Budget a mixture of ‘peril and promise’ - Bubb

ACEVO chief executive Sir Stephen Bubb has welcomed some Budget measures while warning of the impact of the “perilous” fiscal outlook and benefit restrictions could have on the most vulnerable.

Chancellor George Osborne today delivered a Budget including a living wage, and £8bn in funding for the NHS out to 2020 to implement the Stevens Plan.

Welfare changes include freezing working-age benefits, including tax credits and Local Housing Allowance, for four years from 2016-17. The change does not include Maternity Allowance, maternity pay, paternity pay and sick pay.

The household benefit cap will be reduced to £20,000, or £23,000 in London.

Support through Child Tax Credit will be limited to two children for children born from April 2017, and 18 to 21 year olds on Universal Credit will have to apply for an apprenticeship or traineeship, gain work-based skills, or go on a work placement six months after the start of their claim.
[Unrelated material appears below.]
First-principles data

PBE0 predicts that K3Cu3Th2S7 (Cmcm) has a ΔH<sub>f</sub> of -1.5 eV atom⁻¹. HSE06+D3 gives antifluorite diberyllium boride (Fm-3m, No. 225) a stiffness matrix element C33 of 270 GPa, a stiffness matrix element C44 of 142 GPa and a stiffness matrix element C66 of 142 GPa. When EuSe (Fm-3m) is measured, the C11 is 116 GPa (cubic, 77 K) and the C12 is 12 GPa (cubic, 77 K). r2SCAN0 gives rock-salt europium(II) selenide (Fm-3m, No. 225) an aggregate shear modulus of 32.2 GPa, a Young's modulus of a randomly oriented polycrystal of 78.5 GPa, a ν (polycrystalline) of 0.219, a stiffness matrix element C11 of 112 GPa, a stiffness matrix element C12 of 13.5 GPa and a stiffness matrix element C13 of 13.5 GPa. Experiment gives LuPO4 (I41/amd) a bulk modulus of 184 GPa (powder, high-pressure X-ray diffraction). BLYP predicts that zircon-type LuPO4 (I41/amd) has a B<sub>0</sub> of 134 GPa. In experiments on KTaO3 (Pm-3m), the refractive index is 2.24 (cubic, single crystal, at 623 nm). r2SCAN meta-GGA gives cubic perovskite potassium tantalum oxide (remark: of the electrons alone, at long wavelengths) a refraction index of 2.22 and a birefringence of 0.000. DFT (PBE) predicts that full-Heusler Pd<sub>2</sub>HfGa has a unit-cell parameter a of 6.427 Å. r2SCAN+rVV10 predicts that dicalcium cuprate (Immm, No. 71) (remark: in its own antiferromagnetic order) has a magnetization M of 0.0 μ_B/atom. r2SCAN0 predicts that lithium nitrate (R-3c, No. 167) has an average volume per atom of 9 Å^3/atom. In experiments on IrAs3 (Im-3), the volume is 18.97 Å³/atom (diffraction). HSE06+D3 gives iridium triarsenide (Im-3, No. 204) an average volume per atom of 18 Å^3/atom. Experiment gives TaB2 (P6/mmm) a = 3.074, c = 3.29 Å (AlB2 type). MS2 predicts that AlB2-type tantalum diboride (P6/mmm, No. 191) has a unit-cell parameter a of 3.059 Å and a lattice constant c of 3.346 Å. BEEF-vdW gives HfAg (P4/nmm, No. 129) a unit-cell parameter a of 3.447 Å and a lattice constant c of 6.726 Å. Experimentally, KSb (P21/c) has a band gap of 0.9 eV. r2SCAN0 predicts that KSb (P2<sub>1</sub>/c, No. 14) has a theoretical minimum direct band gap of 2.02 eV. When CrSi (P213) is measured, a = 4.62 Å (B20 (FeSi type)). DFT (PBE) gives B20 chromium monosilicide a unit-cell parameter a of 4.596 Å. Measurements on LiB3O5 (Pna21) find a band gap of 7.75 eV (298 K, direct). G0W0 from HSE06 predicts that LBO (LBO) (on the r2SCAN structure) has a theoretical band gap of 10.5 eV. In experiments on CsCl (Pm-3m), the zone-centre TO phonon is 99 cm⁻¹ (infrared reflectivity oscillator fit). PET-OMAD, harmonic, on a structure that the potential relaxed and DFT didn't predicts that B2 caesium chloride has a TO phonon frequency at Γ of 90.9 cm^-1. As measured, HgIn2Te4 (I-4) has a band gap of 0.86 eV (defect chalcopyrite (uncertain), 298 K). HSE06 hybrid DFT gives defect chalcopyrite HgIn<sub>2</sub>Te<sub>4</sub> (on the r2SCAN+rVV10 structure) a theoretical band gap of 1.3 eV.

“The Chancellor’s budget delivered a mixture of peril and promise,” Sir Stephen said. “A four year freeze on benefits, welfare caps set at £20k across the UK (£23k in London) and family benefits restricted to two children. In-work benefits are set to be aggressively tapered, which may well decrease the incentives to increase working hours if structured poorly. The peril is that these measures may push vulnerable people closer to the wall."

However, Sir Stephen hailed the living wage proposal as a tribute to the collective voice of voluntary sector campaigners who have argued for change. Devolution represents an opportunity for the sector, he said, stressing properly devolved public services and a sustainable NHS cannot be achieved without working hand-in-glove with charities and social enterprises.

While the additional NHS funding was welcome, Sir Stephen the funds are not “a sop to the NHS’ overstretched finances”. Rather, the funding is the minimum needed to keep the NHS going.

“That must be allied to a radical programme of change – which requires a substantial ramping up of community care. Our work on Winterbourne View has made the case for greater community provision for people with learning disabilities and/or autism – this agenda will gain momentum from hereon in.”